What is The New Yorker? I know it’s a great magazine and that it’s a tremendous source of pleasure in my life. But what exactly is it? This blog’s premise is that The New Yorker is a work of art, as worthy of comment and analysis as, say, Keats’s “Ode on a Grecian Urn.” Each week I review one or more aspects of the magazine’s latest issue. I suppose it’s possible to describe and analyze an entire issue, but I prefer to keep my reviews brief, and so I usually focus on just one or two pieces, to explore in each the signature style of its author. A piece by Nick Paumgarten is not like a piece by Jill Lepore, and neither is like a piece by Ian Frazier. One could not mistake Collins for Seabrook, or Bilger for Goldfield, or Mogelson for Kolbert. Each has found a style, and it is that style that I respond to as I read, and want to understand and describe.

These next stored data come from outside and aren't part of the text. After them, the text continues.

Computed properties of Sr2RuSnO6 (P4/mbm)

Sr2RuSnO6 was derived from Sr2RuSnO6 (I4/m; itself made from SrRuO3 by substitution) by rearranging the Ru and Sn atoms into a pattern of space group P4/mbm.

The geometry is from PBEsol (VASP, 520 eV cutoff) under symmetry constraints. Single-point runs followed with the hybrid HSE06 (VASP).

Computing times, on virtual CPUs of a shared server
Method | k-points | One run
PBEsol (VASP) | 6×6×4 | 2.3 min on 16 CPUs
TPSS (VASP) | 6×6×4 | 7.1 min on 16 CPUs
HSE06 (VASP) | 3×3×2 | 40 min on 16 CPUs
One run is the wall time to compute the 20-atom cell from scratch, at fixed geometry with those k-points, plus any analysis of its bands, orbitals and charges, which differs between methods.

The density of states is a broadened average over interpolated bands, and can be 20% or more from the value at the Fermi level itself. Bulk Sr2RuSnO6 (P4/mbm order) was computed with parallel spins. At its relaxed geometry under PBEsol, one antiparallel start ends about 15 meV per magnetic atom higher, and no other order was tried.

Method | Formation energy (eV/atom) | Spin moment per atom (μB) | Volume per atom (Å³) | Density of states within 0.4 eV of E_F (states/eV per atom)
PBEsol | −2.107 | 0.14 | 12.55 | 0.31
HSE06 | n/a | 0.20 | n/a | n/a

It has no band gap in PBEsol, and the states at the Fermi level are mainly Ru d and O p.

At 0 K, the machine-learned potential MACE-MPA-0 finds it unstable, with imaginary vibration at the zone centre (down to 54i cm⁻¹).

The crystal is tetragonal (P4/mbm). Its primitive cell in POSCAR format:
Sr2RuSnO6
1.0
0 -5.5242 0
-5.5242 0 0
0 0 -8.2222
O Sr Ru Sn
12 4 2 2
Direct
0.8129 0.3201 0.5
0.2846 0.7918 0
0.3129 0.1871 0.5
0.7846 0.7154 0
0.2082 0.2918 0
0.6799 0.8201 0.5
0.7082 0.2154 0
0.1799 0.6871 0.5
0.9964 0.0036 0.7541
0.4964 0.5036 0.2459
0.9964 0.0036 0.2459
0.4964 0.5036 0.7541
0.4964 0.0036 0.7601
0.9964 0.5036 0.2399
0.9964 0.5036 0.7601
0.4964 0.0036 0.2399
0.9964 0.0036 0
0.4964 0.5036 0
0.4964 0.5036 0.5
0.9964 0.0036 0.5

NaLi2Se2S7 (Imm2)

NaLi2Se2S7 was modelled from LiO3 (Imm2) by replacing 33.3% of the Li by Na in an ordered pattern, then replacing O by Se, then replacing 77.8% of the Se by S in an ordered pattern.

How was it computed?
We optimised the atoms and lattice with plane-wave r2SCAN in our DFT code, keeping the symmetry. For comparison we relaxed it with the hybrid HSE06 (our DFT code) and PBEsol (our DFT code).

Computing times, on virtual CPUs of a shared AMD EPYC server
Method | k-points | One run
r2SCAN (our DFT code) | 6×6×6 | 2.3 min on 1 CPU
PBEsol (our DFT code) | 6×6×6 | 90 s on 1 CPU
MS1 (VASP) | 6×6×6 | not given
r2SCAN+D3(BJ)-ATM (our DFT code) | 6×6×6 | 56 s on 1 CPU
HSE06 (our DFT code) | 6×6×6 | 68 s on 8 CPUs
One run is the wall time to compute the 12-atom cell from scratch, at fixed geometry with those k-points, plus any analysis of its bands, orbitals and charges, which differs between methods.

A machine-learned potential finds that this structure, once disturbed, distorts and gains at least 18 meV per atom. The formation energy's elemental references include the S8 molecule. HSE06 tends to make a metal's bands too wide and its moments too large, so a GGA is often nearer to measurement. The density of states is a broadened average over interpolated bands, and can be 20% or more from the value at the Fermi level itself.

Where are the atoms?
data_NaLi2Se2S7
_symmetry_space_group_name_H-M 'Imm2'
_symmetry_Int_Tables_number 44
_cell_length_a 6.838
_cell_length_b 10.532
_cell_length_c 7.26
_cell_angle_alpha 90
_cell_angle_beta 90
_cell_angle_gamma 90
loop_
_atom_site_label
_atom_site_fract_x
_atom_site_fract_y
_atom_site_fract_z
Na1 0 0 0.9793
Li1 0 0.3318 0.9759
S1 0 0 0.4889
Se1 0 0.3304 0.489
S2 0.2411 0 0.6446
S3 0.2525 0.176 0.1678

What does the calculation predict?
Property | Method and value
Formation energy (eV/atom) | r2SCAN gives −0.501, HSE06 gives −0.396, PBEsol gives −0.435
Volume per atom (Å³) | r2SCAN gives 21.78, HSE06 gives 21.74, PBEsol gives 20.32
Density of states within 0.4 eV of E_F (states/eV per atom) | r2SCAN gives 0.18, HSE06 gives 0.13, PBEsol gives 0.24

It has no band gap in r2SCAN, and the states at the Fermi level are mainly S p and Se p. It has none in HSE06 either. The machine-learned potential MACE-MPA-0 disagrees on the volume per atom, giving 25.00 Å³.

What is known of its stability?
At 0 K, r2SCAN finds no imaginary vibration at the zone centre, though the machine-learned potential MACE-MPA-0 finds almost no stiffness against one strain.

Crystal record: Sr2Cu2CdGe3 (Amm2)

This crystal was modelled from SrPdSi2 (Cmcm) by replacing Pd by Cu, then replacing 75% of the Si by Ge in an ordered pattern, then replacing Si by Cd.

Our DFT code relaxed the cell in r2SCAN, with our DFT code's soft PAW datasets, plane waves to 500 eV, Gaussian smearing of 0.1 eV. That geometry also served for the hybrid HSE06 (our DFT code). A copy was also relaxed with PBEsol (our DFT code) and the machine-learned potential PET-OMAD-S.

Computing times, on virtual CPUs of a shared AMD EPYC server
Method | k-points | One run
r2SCAN (our DFT code) | 8×9×4 | 3.1 min on 1 CPU
r2SCAN (VASP) | 8×9×4 | not given
PBEsol (our DFT code) | 8×9×4 | 1.8 min on 1 CPU
OFR2 (VASP) | 8×9×4 | not given
HISS (our DFT code) | 7×7×3 | 2 min on 4 CPUs
HSE06 (our DFT code) | 7×7×3 | 1.7 min on 4 CPUs
PET-OMAD-S | n/a | under 1 s on 1 CPU
One run is the wall time to compute the 8-atom cell from scratch, at fixed geometry with those k-points, plus any analysis of its bands, orbitals and charges, which differs between methods.

HSE06 tends to make a metal's bands too wide and its moments too large, so a GGA is often nearer to measurement. The density of states is a broadened average over interpolated bands, and can be 20% or more from the value at the Fermi level itself.

Property | r2SCAN | HSE06 | PBEsol | PET-OMAD-S
Formation energy (eV/atom) | −0.359 | n/a | −0.363 | −0.365
Volume per atom (Å³) | 21.76 | n/a | 21.15 | 21.18
Bulk modulus (GPa) | n/a | n/a | 62 | 58
Density of states at E_F (states/eV per atom) | 0.46 | 0.36 | 0.50 | n/a
Highest phonon at Γ (cm⁻¹) | n/a | n/a | 205 | 203

It has no band gap in r2SCAN. It has none in HISS or HSE06 either.

At 0 K, PBEsol finds no imaginary vibration at the zone centre.

The crystal is orthorhombic (Amm2). Its primitive cell in JSON:
{"lattice_angstrom": [[4.3283, 0.0, 0.0], [0.0, 0.0, 4.4484], [-2.1643, -9.0411, 0.0]], "species": ["Cd", "Ge", "Ge", "Ge", "Sr", "Sr", "Cu", "Cu"], "fractional": [[0.5367, 0.25, 0.0734], [0.4569, 0.75, 0.9137], [0.2511, 0.25, 0.5022], [0.7496, 0.75, 0.4992], [0.8869, 0.25, 0.7738], [0.113, 0.75, 0.226], [0.6847, 0.25, 0.3694], [0.3211, 0.75, 0.6423]]}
Tetragonal Mn6CuZnN2 from first principles

Mn6CuZnN2 was derived from Mn6AgZnN2 (P4/mmm; itself made from Mn3AgN by substitution) by replacing Ag by Cu.

Structure relaxed by LDA in the program VASP. Also run on that structure: all-electron PBEsol (FLEUR). Relaxed separately: the machine-learned potential SevenNet-0.

Computing times, on virtual CPUs of a shared server
Method | k-points | One run
LDA (VASP) | 9×9×5 | not given
PBEsol (FLEUR) | 9×9×5 | 19 min on 8 CPUs
SevenNet-0 | n/a | under 1 s on 1 CPU
One run is the wall time to compute the 10-atom cell from scratch, at fixed geometry with those k-points, plus any analysis of its bands, orbitals and charges, which differs between methods.

The density of states is a broadened average over interpolated bands, and can be 20% or more from the value at the Fermi level itself. The formation energy's elemental references include antiferromagnetic fcc Mn. The spins were started parallel, and another order may lie lower.

Property | LDA | SevenNet-0 | PBEsol
Formation energy (eV/atom) | −0.296 | −0.194 | n/a
Spin moment per atom (μB) | 0.60 | n/a | 0.74
Volume per atom (Å³) | 9.96 | 11.07 | n/a
Bulk modulus (GPa) | n/a | 116 | n/a
Density of states at E_F (states/eV per atom) | 1.23 | n/a | 0.97

It has no band gap in LDA, and the states at the Fermi level are mainly Mn d. In Quantum ESPRESSO, LDA gives a spin moment per atom of 0.68 μB and a density of states at E_F of 1.13 states/eV per atom.

At 0 K, SevenNet-0 finds no imaginary vibration in a supercell of 40 atoms.

The crystal is tetragonal, P4/mmm (No. 123), with a = 3.678 Å, c = 7.360 Å. Its sites are N 2h (1/2, 1/2, 0.250); Mn 1c (1/2, 1/2, 0), 4i (0, 1/2, 0.247), 1d (1/2, 1/2, 1/2); Zn 1b (0, 0, 1/2); Cu 1a (0, 0, 0).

Ag2Au3Bi (R32)

Ag2Au3Bi was derived from Au5Sb (R32; itself made from Au5Sn by substitution) by replacing Sb by Bi, then replacing 40% of the Au by Ag in an ordered pattern.

VASP relaxed the cell in PBE, with PBE PAW potentials (Ag, Au, Bi_d), a 450 eV cutoff, Gaussian smearing of 0.1 eV. A copy was also relaxed with the machine-learned potential PET-OMat-S.

Computing times, on virtual CPUs of a shared server
Method | k-points | One run
PBE (VASP) | 9×9×9 | 3.6 min on 1 CPU
PET-OMat-S | n/a | under 1 s on 1 CPU
One run is the wall time to compute the 6-atom cell from scratch, at fixed geometry with those k-points, plus any analysis of its bands, orbitals and charges, which differs between methods.

The density of states is a broadened average over interpolated bands, and can be 20% or more from the value at the Fermi level itself.

data_Ag2Au3Bi
_symmetry_space_group_name_H-M 'R32'
_symmetry_Int_Tables_number 155
_cell_length_a 5.507
_cell_length_b 5.507
_cell_length_c 13.824
_cell_angle_alpha 90
_cell_angle_beta 90
_cell_angle_gamma 120
loop_
_atom_site_label
_atom_site_fract_x
_atom_site_fract_y
_atom_site_fract_z
Bi1 0 0 0
Ag1 0 0 0.3233
Au1 0 0.6972 0.5

Property | PBE | PET-OMat-S
Formation energy (eV/atom) | 0.022 | 0.018
Volume per atom (Å³) | 20.17 | 19.93
Bulk modulus (GPa) | n/a | 93
Density of states within 0.4 eV of E_F (states/eV per atom) | 0.26 | n/a

It has no band gap in PBE. Local-orbital LDA in the program SIESTA disagrees on the volume per atom, giving 18.09 Å³.

At 0 K, PET-OMat-S finds no imaginary vibration in a supercell of 48 atoms. In PBE it is unstable against its elements.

Thursday, February 17, 2022

February 7, 2022 Issue

Pick of the Issue this week is John McPhee’s “Tabula Rasa: Volume Three.” It’s another one of the Master’s “reminiscent montages.” This one consists of six segments. They flash back and forth in time. The first is set in 1972; McPhee takes nature writer Edward Abbey on a walking tour of Princeton. The second section travels back to 1948; McPhee is a night watchman at the Institute for Advanced Study in Princeton. In the third segment, it’s June 21, 2006; McPhee is on the McKenzie River with one of America’s great fly fishermen, Dr. Lenox Dick. In the fourth, it’s 1960; McPhee has dinner with Henry Luce. The fifth is a double; one part describing a weekend in 2004 that McPhee spent driving around Kentucky looking at distilleries; the other telling about a 1982 trip he and his wife, Yolanda, took to the Okanagan Valley, British Columbia, to visit a Bing cherry orchard. In the final segment, McPhee goes way back to when he was ten, and tells about the time he broke into Joe Brown’s sculpture studio in Princeton to steal some clay. 

The piece is quite a mash-up of images – the literary equivalent of a Rauschenberg combine or a Cornell box. I devoured it. The pleasure of it, for me, flows from its wonderful sentences. This one for example: 

Sitting back in the armchair with his legs at full stretch, one boot across the other, he seemed to be aiming through a kind of gun sight formed by his toes. 

And this:

With its haystacks and standing waves and boulder-field eddies below pools of fast flat water, its rhythmic curves, it has the shape of a downhill ski run. 

And this:

In Speyside, on Isla, on Skye, I later interviewed the distillers, including Captain Smith Grant, whose artesian spring, called Josie’s Well, was out in the middle of a field of oats near Ballindalloch, Banffshire, and was providing thirty-five hundred gallons an hour to the stills of The Glenlivet.

“Tabula Rasa 3” is an excellent addition to McPhee’s “Tabula Rasa” series. I enjoyed it immensely.